SSD is faster and more reliable. Max size from Apple is 1T (but can be upgraded to 2T with readily available components).
Fusion has an HHD (spinning hard drive). These wear out, generate heat which cooks all components from the inside.
If there's a real need for speed, get a 2015 and replace the guts with a blade. Otherwise, you can do the same but install a SATA SSD. Not as fast as the blade but still cool and reliable.
What you need depends on the use. Both my wife and I make our livings behind our iMacs.
My wife edits books and teaches school. She doesn't have much music or many photos on her machine. An i5 with a 512G SSD is all the iMac she is likely to ever need. Doesn't matter if SATA or PCIe because nothing she does requires speed except booting in the morning. I like reliability and hate fan noise so the spinner was pulled from her iMac years ago (when that was a lot more expensive than it is now). She has a 2011 that meets all her needs but wants a Retina — working on it...

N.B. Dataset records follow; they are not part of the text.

First-principles data

Cs2CaCd2O4 (space group C2/m, #12), neutral Ca on the Cd site, calculated in a cell of 27 atoms
functional: DD-RSH-CAM
calculated widest DOS gap near the Fermi level EF: 4.125 eV
calculated E_LUMO − E_HOMO: 4.125 eV

ordered Mg0.5Hg0.25Zn0.25S (space group P3m1, #156), neutral S vacancy (next to 1 Hg and 3 Zn), calculated in a cell of 32 atoms
functional: HISS
calculated widest DOS gap near the Fermi level EF: 2.394 eV
calculated E_LUMO − E_HOMO: 2.394 eV

BaAu2O2 (space group Fddd), Sr substituting for Ba, 1 in 6
functional: r²SCAN0
calculated widest DOS gap near the Fermi level EF: 3.526 eV
calculated E_LUMO − E_HOMO: 3.526 eV

CdGePAs (space group C2, #5), Sb-for-Ge substitution, sublattice concentration 1/10
functional: r2SCAN meta-GGA
calculated widest DOS gap near the Fermi level EF: 0.483 eV
calculated E_LUMO − E_HOMO: 0.000 eV

MgMnVP2O8F2 (space group P-1, #2), neutral F vacancy, calculated in a cell of 30 atoms
functional: r2SCAN meta-GGA
calculated widest DOS gap near the Fermi level EF: 0.996 eV
calculated E_LUMO − E_HOMO: 0.095 eV

Bi2S3O12 (space group C2/c, #15), Br-for-O substitution (site 1 of 6), sublattice concentration 1/24
functional: HISS
remark: doubtful
calculated widest DOS gap near the Fermi level EF: 2.648 eV

MgCd6SeTe6 (space group R3m, #160), neutral Te vacancy (site 5 of 6), calculated in a cell of 42 atoms
functional: PBEsol+D3
calculated widest DOS gap near the Fermi level EF: 0.775 eV
calculated E_LUMO − E_HOMO: 0.775 eV

SnZnSeTe (space group Cm, #8)
functional: HSE06 hybrid DFT
calculated widest DOS gap near the Fermi level EF: 0.764 eV
calculated E_LUMO − E_HOMO: 0.764 eV

PdSnS4 (space group C2/m, #12), Br-for-S substitution (next to 1 Pd and 2 Sn), sublattice concentration 1/36
functional: sX-LDA
remark: doubtful
calculated widest DOS gap near the Fermi level EF: 0.741 eV

Sr3Ga2As4 (space group C2/c, #15), neutral As vacancy (site 2 of 2), calculated in a cell of 36 atoms
functional: DD-RSH-CAM
remark: doubtful: the moment doesn't fit the electron count, so bands are partly filled on this k-mesh
calculated widest DOS gap near the Fermi level EF: 0.487 eV
calculated E_LUMO − E_HOMO: 0.000 eV
total spin moment ms of the cell: 0.750 μ_B
max. atomic spin moment ms: 0.092 μ_B

ordered Mg0.75Zn0.25O (space group P-43m, #215), P-for-O substitution, sublattice concentration 1/16
functional: DFT (PBEsol)
calculated widest DOS gap near the Fermi level EF: 1.159 eV
calculated E_LUMO − E_HOMO: 0.000 eV

ordered Cs1.5Rb0.5AgBi (space group Pm, #6), neutral Ar at an interstitial site, calculated in a cell of 32 atoms
functional: HSE12
calculated widest DOS gap near the Fermi level EF: 1.499 eV
calculated E_LUMO − E_HOMO: 1.499 eV

Mg2SiO4 (space group P-3m1, #164), Pb-for-Si substitution, sublattice concentration 1/4
functional: HSE06 hybrid DFT
calculated widest DOS gap near the Fermi level EF: 3.889 eV
calculated E_LUMO − E_HOMO: 3.889 eV
experiment: undoped Mg2SiO4 (forsterite, Pnma): band gap 7.8 eV

ordered YSc2.5In0.5N4 (space group C2/m, #12)
functional: r2SCAN meta-GGA
calculated widest DOS gap near the Fermi level EF: 0.795 eV
calculated E_LUMO − E_HOMO: 0.795 eV

roquesite (CuInS2)
functional: B3LYP
calculated widest DOS gap near the Fermi level EF: 1.475 eV
calculated E_LUMO − E_HOMO: 1.475 eV
experiment: band gap 1.55 eV (chalcopyrite)

zincblende InSb (space group F-43m, #216)
functional: HSE06 hybrid DFT
calculated widest DOS gap near the Fermi level EF: 0.465 eV
calculated E_LUMO − E_HOMO: 0.465 eV
experiment: band gap 0.17 eV (sphalerite, 300 K, direct)

Rb5NaO2Te (space group P4/mmm, #123), As-for-Te substitution, sublattice concentration 1/4
functional: HSE06 hybrid DFT
calculated widest DOS gap near the Fermi level EF: 1.187 eV
calculated E_LUMO − E_HOMO: 1.187 eV
total spin moment ms of the cell: 1 μ_B
max. atomic spin moment ms: 0.336 μ_B

RbICl6 (space group C2/m), F substituting for Cl (site 1 of 2), 1 in 24
functional: HSE06 hybrid DFT
remark: doubtful: the cells may differ in a second way, such as a distortion that only some of them made, so their differences needn't come from the stated change
calculated widest DOS gap near the Fermi level EF: 2.489 eV
calculated E_LUMO − E_HOMO: 2.489 eV

Zr4SnSe10, Sc-for-Zr substitution (site 1 of 2) in a sheet, 12.5% Sc doping
functional: r2SCAN meta-GGA
calculated widest DOS gap near the Fermi level EF: 0.718 eV
calculated E_LUMO − E_HOMO: 0.000 eV

pyrite-type PtP2, As-for-P substitution, sublattice concentration 1/32
functional: PBE0@PBE
calculated widest DOS gap near the Fermi level EF: 2.162 eV
calculated E_LUMO − E_HOMO: 2.162 eV

CdBiS2Cl (space group C2/m, #12)
functional: r2SCAN meta-GGA
calculated widest DOS gap near the Fermi level EF: 2.160 eV
calculated E_LUMO − E_HOMO: 2.160 eV

MgCd2SSe2 (space group Cm, #8), Br-for-Se substitution (site 4 of 4), sublattice concentration 1/12
functional: HSE06 hybrid DFT
calculated widest DOS gap near the Fermi level EF: 1.987 eV
calculated E_LUMO − E_HOMO: 0.000 eV

HfNH (space group F-43m, #216), As-for-N substitution, 12.5% As doping
functional: HSE06 hybrid DFT
calculated widest DOS gap near the Fermi level EF: 2.330 eV
calculated E_LUMO − E_HOMO: 2.330 eV

HfGeO4 (space group C2/c), Bi substituting for Hf, 1 in 4
functional: DD-PBE0
calculated widest DOS gap near the Fermi level EF: 3.798 eV
calculated E_LUMO − E_HOMO: 0.000 eV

I work in the music industry and take care of Macs for clients. I need a minimum of 2T for my boot drive and hate to wait for projects to load. A 2015 i7 with a 2T NVMe PCIe 3x4 blade is the slowest iMac that meets my needs and I need another 4T drive for my streaming VIs (virtual instruments) as 2T isn't big enough. I also have external SSDs that I use to test applications, compatibility, OS and beta etc.